Over the past year, we have been successfully modernizing the foundational ffi module that is now helpful to the broader community. This thread aims to begin a discussion on modernizing the TIR components. Up until now, we have been leveraging the user-defined schedule paradigm to transform the code. While this approach remains useful in many domains, we are starting to see limitations where the user-defined schedule may not cover all possible optimizations, especially in programming the latest GPUs.

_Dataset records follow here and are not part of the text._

formula; space group; case; functional; remark; result
ordered CdSn0.5Si0.5N2; I-4; vacant N site; ML-DD-RSH-CAM; further charges may be stable; transition level above valence band (+1/0) 2.10 eV
CaNbO3; R-3c; (20-25) slab; ML-DFT-r2SCAN; -; work function 2.78 eV
Pd(001) on top of TaN-ended Ta2N(10−11); -; -; ML-r2SCAN+rVV10; this method failed a lab check; work of separation 3.69 J/m²
CdPb2P2; R-3m; (0001) surface; ML-r2SCAN+rVV10; -; work function 3.74 eV
Ge4Pd6Sm; P-6m2; -; ML-DFT-r2SCAN; -; plasma frequency 3.49 eV
Ca4Be8V8O23; C2/m; -; ML-r2SCAN+U; -; shear modulus 101 GPa
amorphous HfZrAlOxNy (Hf:Zr:Al = 46:39:15, O:N = 70:30); -; -; ML-r2SCAN+rVV10; a learned potential made the glass; Young's modulus 155 GPa
Cr2Ge12Ir15Rh3Sr6; Fmmm; -; ML-DFT-HSE06; -; predicted band gap 0.00 eV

interface of GaAs with In₀.₅₆₂₅Al₀.₂₅Ga₀.₁₈₇₅As₀.₁₈₇₅P₀.₈₁₂₅, strained to In₀.₃₁₂₅Ga₀.₆₈₇₅P (001) / ML-HSE06 with spin–orbit coupling (remark: this method failed a lab check) / CBO (In₀.₅₆₂₅Al₀.₂₅Ga₀.₁₈₇₅As₀.₁₈₇₅P₀.₈₁₂₅ relative to GaAs): 0.12 eV
amorphous Hf68Ta23Sc9 oxide / ML-r2SCAN+rVV10 (remark: a learned potential made the glass) / gravimetric density: 8.75 g/cm3
bcc Mo(110)/monoclinic Ga₂Se₃(010) contact, fit 2 / ML-r2SCAN+rVV10 with HSE06 band edges (remark: this method failed a lab check) / Ec − EF at the interface: 0.71 eV
non-crystalline Si₀.₄₁Zr₀.₃₅La₀.₂₄O₁.₁₀₂N₀.₅₁₉ / ML-r2SCAN+rVV10 (remark: a learned potential made the glass) / energy of formation: -2.77 eV atom⁻¹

Estimates, from a fitted model

Columns: ML-estimated highest zone-center phonon frequency [meV]; ML-estimated Debye θ [K]; ML-estimated thermal conductivity [W/(cm K)]; ML-estimated formation energy [eV/atom]; ML-estimated mean atomic volume [Å³]
ZrTl₂MoPCl₇: 57.9 150 0.0055 -1.36 26.9
La₂TeO₅: 90.1 312 0.0194 -2.89 16.72
RbNaPtN2: 111 224 0.0283 -0.21 18.71
Ca₀.₃₃P₀.₁₂V₁.₈₈O₅: 131 471 0.0223 -2.55 12.83
gadolinium lead tungsten oxide Gd₆Pb₁₀W₂O₃₁: 89.6 289 0.0119 -2.18 14.50
Ge0.7Sn0.3: 34.0 290 0.078 0.03 25.9
Dy2Y2W6O19: 101 409 0.0296 -2.77 12.41
AgS2: 59.6 238 0.091 -0.09 19.64
SiSO4: 148 429 0.054 -2.08 12.85
lithium magnesium gallium sulfide Li₂Mg₃GaS₈: 57.5 367 0.0160 -1.24 19.35
yttrium copper bismuth phosphide Y₂Cu₆Bi₃P₁₀: 47.8 288 0.055 -0.37 18.81
Ge₀.₃₅Sn₀.₆₅S: 38.8 234 0.0097 -0.48 23.2
lanthanum neodymium gold oxide La₈Nd₄Au₂O₂₁: 78.6 352 0.0193 -3.27 15.61
hafnium indium carbide Hf₅In₂C₃: 72.0 383 0.358 -0.87 16.40
strontium tantalum nitride Sr₅TaN₅: 88.8 308 0.0203 -1.08 19.27
Cs3La2Br9: 20.2 136 0.0050 -2.26 37.9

Machine-learning estimates for materials that may not exist

Within ML-r2SCAN, the (130) surface of IrPd<sub>2</sub>Te<sub>2</sub> (#72) is found to have an E<sub>vac</sub> − E<sub>F</sub> of 4.69 eV.
Within ML-r2SCAN+U, InNbWO6 (Ima2) is found to have a conduction-band effective mass of 2.09 mₑ.
Ru2PtSn (P63/mmc) was studied in ML-PBEsol, where its electron-phonon resistivity at 300 K equals 34.6 μΩ·cm.
Within ML-r2SCAN, SrYAgSn3 (Fmmm) is found to have a predicted electronic band gap of 0.00 eV.
Within ML-r2SCAN, B<sub>31</sub>Fe<sub>44</sub>Ta<sub>25</sub> metallic glass (remark: a learned potential made the glass; the modulus is about 15% above a fully relaxed glass's) is found to have an elastic modulus (E) of 209 GPa.
Mn substituting for Ga (Mn<sub>Ga</sub>) in Ga<sub>2</sub>SrO<sub>4</sub> (#14) (Δμ at the growth limit of lowest defect ΔH<sub>f</sub>) was studied in ML-r2SCAN with HSE06 band edges (remark: further charges may be stable), where its energy of defect formation with the Fermi level at the gap centre equals 0.72 eV.
a-Ge<sub>20</sub>S<sub>33</sub>Se<sub>24</sub>Te<sub>23</sub> was studied in ML-r2SCAN (remark: a learned potential made the glass), where its static k value equals 9.9.
Within ML-r2SCAN, TiIrCuZn (I-4m2) is found to have a bulk elastic modulus of 194 GPa.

Sr<sub>2</sub>Mn(SeO<sub>3</sub>)<sub>2</sub>Cl<sub>2</sub> [Pnnm, #58] by ML-r2SCAN+U and HSE06 -> static dielectric constant 9
InZnBi<sub>2</sub> [I4/mmm, #139], (101) surface plane by ML-r2SCAN+rVV10 -> work function 4.2 eV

amorphous SiO2/HfO2 with an oxide layer of 75% Tm and 25% Sm
functional: ML-r²SCAN
remark: a learned potential made the glass; this method failed a lab check; the HfO2 is largely crystalline
threshold-voltage change (ΔV_TH): -0.31 V

Lu₂O₆PtZn (P2₁/c), oxygen interstitial, at the defect's most favorable μ limit
functional: ML-r²SCAN with HSE06 band edges
remark: further charges may be stable
defect formation energy with E_F halfway between the VBM and CBM: 3.0 eV

amorphous GeSiSe (atomic ratio Ge:Si:Se = 10:12:78)
functional: ML-r²SCAN+D3
remark: a learned potential made the glass
form. energy: -0.2 eV/atom

Ba3Al2Ge2 (Immm)
functional: ML-r²SCAN
ω_p: 2.0 eV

cubic Al3 Br1 Li4 S12 Si3 in P4̄3n; ML-r2SCAN meta-GGA; largest gap in the vibrational density of states (VDOS) 51 1/cm
cubic H6 Ru1 Sr2 in Fm3̄m, temp. 300 K; ML-r2SCAN meta-GGA; wavenumber below which vibrational modes carry 90% of the heat current 127 1/cm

In the meantime, we also recognize the strong value in the low-level TVMScript and TIR infrastructure. It serves as a foundational layer to enable programming code in Python, offer robust kernel code generation, and ship kernels with tvm-ffi. These values continue to grow today for both downstream frameworks and R&D purposes. Given the latest state, we believe it is a good time to rethink how the TIR is structured. Specifically, I think we are moving towards the following two layers:
- s-tir (schedulable TIR): This layer will contain the user-defined schedule and meta-schedule components. It will get decoupled from the core tensor-level IR and lowers to it
- tir(next): We will evolve a new core abstraction to no longer rely on the schedule
The high-level idea is that s-tir will continue to serve its current purpose and lower to the core layer. We will evolve the new low level abstraction to be independent from the schedule, so it can be focused and more lightweight. The focus of the new core abstraction will become a more lightweight structure focused on representing low-level programs:
- G0: Enable all possible optimizations via low-level access
- G1: Python-first scripting, with rich support for kernel programming needs (e.g. support general control-flows, first class gpu threads and scopes)
- G2: Robust code generation and connection to broader ecosystem via tvm-ffi
This will serve the upcoming needs to support the latest GPUs. This post aims to bring the community to this direction. We can start to do some refactors in the new year to enable this modernization. Hopefully, we can continue to support the community while also making the codebase more useful to the broader ML systems community.